The Chinese government has arrested several hackers at the request of the US authorities in a sign of greater co-operation between the two superpowers on cyber issues.
According to a Washington Post report, US law enforcement and intelligence agencies drew up a shortlist of suspects they’d identified as engaging in such activity and handed it to the Chinese authorities.
“We need to know that you’re serious. So we gave them a list, and we said, ‘Look, here’s these guys. Round them up’,” one person familiar with the matter told the paper.
The move came one or two weeks before president Xi Jinping’s visit to Washington at a time when there was talk of the US enforcing unprecedented economic sanctions in retaliation for economic cyber espionage against American companies.
It remains to be seen, however, whether this is the start of ongoing co-operation on such matters or whether Beijing agreed on this occasion to avoid sanctions and any embarrassment ahead of Xi’s state visit.
During that visit, China and the US signed a joint deal promising that neither side would engage in cyber espionage for commercial advantage, and agreeing to share intelligence on cyber attacks.

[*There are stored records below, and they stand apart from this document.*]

Q: What does ML-r²SCAN+rVV10 give for Cs10Se4S (I4/m)?
A: The estimated electronic band gap is 2.2 eV.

Neural-network predictions for real and hypothetical materials

K$_4$Li$_4$Hf$_3$Sc$_3$O$_{18}$ in P2$_1$2$_1$2$_1$ was studied in ML-r2SCAN0, where its electronic permittivity equals 3.3.
Within ML-r²SCAN, K$_4$ZnO$_3$ (001) in P$\bar{1}$ (from the bulk band edges) is found to have an ionization potential of 2.0 eV.
Within ML-r2SCAN with HSE06 band edges, substitutional K on the Ba site (K_Ba) in C7H3BaNO4 in C2/c (remark: further charges may be stable) is found to have a transition level above valence band (0/-1) of 1.4 eV.
The (011) surface of Hf3Pt4Ge4 in Immm was studied in ML-RPBE, where its adsorption energy of N by RPBE equals -0.4 eV.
# Properties predicted by machine learning for materials that may not exist

Crystal	Symmetry	Functional	Bulk modulus B [GPa]
CaAlSn	P6₃/mmc, hexagonal	ML-r²SCAN	43
La2Au3Al6	P-62m	ML-r²SCAN	90
LaSc₂Ag₂	P4/mbm, tetragonal	ML-r²SCAN	63
MnCo₇Ag₂Pd₃Au₅	P3m1, trigonal	ML-r²SCAN	152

# ML estimates for real and hypothetical materials

With ML-HSE06 hybrid DFT, we obtain for Ag$_{2}$BiLaTe$_{4}$ (No. 10) an ε$_{∞}$ of 15.2.

Calculations on amorphous Al57Ba43 oxide with ML-r2SCAN meta-GGA (remark: a learned potential made the glass) yield a total dielectric constant (electronic + ionic) of 11.7.

With ML-r²SCAN+rVV10, we obtain for the Hf (0001)/ML phosphorene junction a rigid work of separation of 5.05 J m-2.

Calculations on Cs$_{2}$RbZrOCl$_{5}$ (No. 1) with ML-r2SCAN meta-GGA yield a conduction-band effective mass of 7.4 m0.

With ML-r2SCAN meta-GGA, we obtain for Sc$_{4}$RuMn$_{3}$ (No. 47) an estimated band gap of 0.00 eV.

Calculations on a dilute Sn solute in bcc Co with ML-r2SCAN meta-GGA yield an E$_{sol}$ relative to the pure solute element of 0.68 eV.

Calculations on Ni$_{2}$B/Ge (001) with ML-r²SCAN with HSE06 band edges (remark: this method failed a lab check) yield an n-type barrier height of 0.59 eV.

With ML-r2SCAN meta-GGA, we obtain for Co$_{3}$InC (No. 221) a G of 107 GPa.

Compound; Space group; System; Method; Remark; Defect formation energy at mid-gap [eV]
ZnAs2O4; #135; point defect O_{i}, optimal growth conditions for forming the defect; ML-r²SCAN with HSE06 band edges; further charges may be stable; 1.8
baryte (BaSO4); -; point defect H_{O}, optimal growth conditions for forming the defect; ML-r²SCAN with HSE06 band edges; further charges may be stable; 1.6
CdGeAs2; #122; point defect C_{As}, optimal growth conditions for forming the defect; ML-r²SCAN with HSE06 band edges; further charges may be stable; 2.5
Gd3YO6; #206; point defect H_{i}, optimal growth conditions for forming the defect; ML-r²SCAN with HSE06 band edges; further charges may be stable; 0.9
ML-r2SCAN+U predicts that Sn3W(AsO4)6 (R3) has a high-frequency edge of the phonon DOS of 1030 cm⁻¹.
ML-DFT (r2SCAN) gives SmAg2In3 (P6/mmm) (remark: 4f moments left out) a net spin moment of 0.000 μB per atom.
ML-r2SCAN+U gives Si2VO6 (P21/c) an energy offset of the next same-spin conduction band of 0.00 eV.
ML-DFT (r2SCAN) gives Al3Pt2Ir (P4/mmm) an E_coh of 5.82 eV per atom.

Neural-network predictions.

We ran ML-r2SCAN+U on WTlOCl4 [C2/m] and found that its universal anisotropy index is 2.3.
Estimates, from a fitted model

# ML-estimated band gap E_g [electron-volts]; ML-estimated α_L [10⁻⁶/K]
Cd$_{0.79}$Mg$_{0.21}$Te 1.9, 4.8
AlBi2O4Cl 2.9, 11.6
Ga2CuAgSe4 1.7, 8.2
LuSc(AlS$_3$)$_2$ 2.7, 10.0
Mg$_{0.08}$Mn$_{0.92}$GeN$_2$ 2.7, 4.9
Na12Cr3InF30 2.8, 23.5
HgH$_6$C$_2$SIN$_{0.92}$O$_{0.08}$ 3.0, 28.2
Tl$_2$Zn$_2$Ir$_4$S$_9$ 0.9, 9.1
Br$_{0.6}$Cl$_{0.4}$ 2.3, 49.4
Ga$_2$Se$_4$Sr [#66] 2.9, 14.4
Ga2GeEu0.25Pb0.75Se6 2.0, 9.7
Ti$_{0.96}$Ge$_{0.04}$O$_2$ 3.2, 7.2
Ba$_3$YGaS$_6$ 3.0, 14.2
Co0.5Fe1.5O3 1.8, 10.0
Cs$_2$AgLuF$_6$ 5.4, 20.3
Na$_2$MgSnS$_4$ [#31] 2.9, 16.0
Y$_{0.7323}$Gd$_{0.0637}$Sc$_{0.199}$Eu$_{0.005}$PO$_4$ 7.1, 5.4
CrBi$_{1.97}$Ce$_{0.03}$I$_2$O$_{11}$ 2.4, 17.3
Cu$_3$La$_8$O$_{17}$Pd$_2$ 1.5, 12.2
Ba(GaTe2)2 1.4, 16.8
CaMn$_2$Gd$_2$As$_4$ 0.51, 14.1
Cs$_2$Si(PSe$_3$)$_2$ 2.1, 29.2
EuSbSeICl2 1.9, 20.8
Cd$_3$W$_{0.2}$Te$_{1.8}$MoO$_{10}$ 3.8, 13.0
GdBiSbClO4 2.2, 13.2
LiCaMg2BeN3 3.3, 11.5
Mg$_5$BaS$_6$ 3.9, 13.7
Ba3Al2N4 2.4, 11.4
ZnC$_{1.94}$O$_{0.06}$Ag$_2$N$_2$ 2.9, 15.9
LiYTe0.2Se1.8 2.4, 17.1
Ca$_2$Sb$_2$S$_3$O$_2$ 2.2, 16.1
BaH2Br2O 5.9, 28.5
compound, symmetry, method, hole DOS effective mass [mₑ]
C₈H₁₀N₂O₇Se, No. 2, ML-r2SCAN+rVV10, 10
Cu₃Sc₂AlO₆, No. 12, ML-r²SCAN, 9
NbTl₃Cu₃RhS₈, No. 148, ML-r2SCAN+rVV10, 3.7
MnWF₆, No. 2, ML-r2SCAN+U, 12
CsBeAuS₂, No. 67, ML-r2SCAN+rVV10, 1.1
V₂O₃(SO₄)₂, No. 15, ML-r²SCAN, 9
C3H9AlO9, R-3, ML-r2SCAN+rVV10, 14
NaPuClF₄, No. 12, ML-r²SCAN, 7
RbTl₃Cl₄, No. 65, ML-r2SCAN+rVV10, 0.9
C₆H₁₄Ge₃Mg₂O₆, No. 18, ML-r2SCAN+rVV10, 9
C₁₄H₁₅FN₄O₄, No. 2, ML-r2SCAN+rVV10, 9
Rb₄AuBr₂Cl, No. 10, ML-r2SCAN+rVV10, 6
C₃₀H₂₈Cl₂N₄O₂Rh, No. 2, ML-r2SCAN+rVV10, 10
Y₂GeSe₅, No. 62, ML-r²SCAN, 1.1
Ca₂As₂O₇, No. 12, ML-r²SCAN, 6
SiO(SO₄), No. 62, ML-r²SCAN, 5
Approximate values from a learned model for possibly hypothetical materials (not first-principles results).

[ML-r2SCAN] Ru2Rh5Si2Sb (P4/mbm): N(EF) = 0.492 per eV per atom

Estimates, from a fitted model

Columns: ML-estimated electrical resistivity [μΩ cm]; ML-estimated Debye temperature Θ_D [K]
Pt(BC)2, 56 501
Lu2NiC4, 106 434
Sc2GeC, 43.8 492
Ca4Al3, 43.6 355
PrVSb3, 101 215
NdNi4As12, 141 345
Sr2Re2O7, 107 431
MgPdPt, 13.2 268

Estimates, from a fitted model

Columns: ML-estimated incompressibility [GPa]; ML-estimated highest zone-centre phonon frequency [cm⁻¹]; ML-estimated Debye characteristic temperature [kelvin]
CeSi2Hg4Se10: 39.4 457 169
FeMnP$_{0.9}$Si$_{0.1}$: 145 474 485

“The United States and China committed that neither country’s government will conduct or knowingly support cyber-enabled theft of intellectual property, including trade secrets or other confidential business information, with the intent of providing competitive advantages to companies or commercial sectors.”
Experts claimed that Beijing would try to distance itself from those arrested.
Commenting on the news via his Twitter feed, FireEye/Mandiant strategist Richard Bejtlich said: “Arresting CN hackers explicitly tied to theft for biz benefit puts CN gov in awkward position. I bet they nabbed ‘contractors,’ not PLA/MSS.
He added: “If CN gov arrested 61398 members, CN gov will likely claim they were rogue actors. Fits w/anti-corruption campaign, but bad for PLA morale.”
The infamous Unit 61398 was first exposed by Mandiant two years ago in a landmark report which linked the Chinese People’s Liberation Army to prolific hackers APT1 for the first time.
The report was cited by Washington when it took the unprecedented step last year of indicting five PLA officers for hacking US firms for economic advantage.
China has always denied state-sponsored snooping for such ends goes on, claiming it is a victim not a perpetrator.
Washington will now want to see those arrested get a public trial to show China is serious about cracking down on hackers.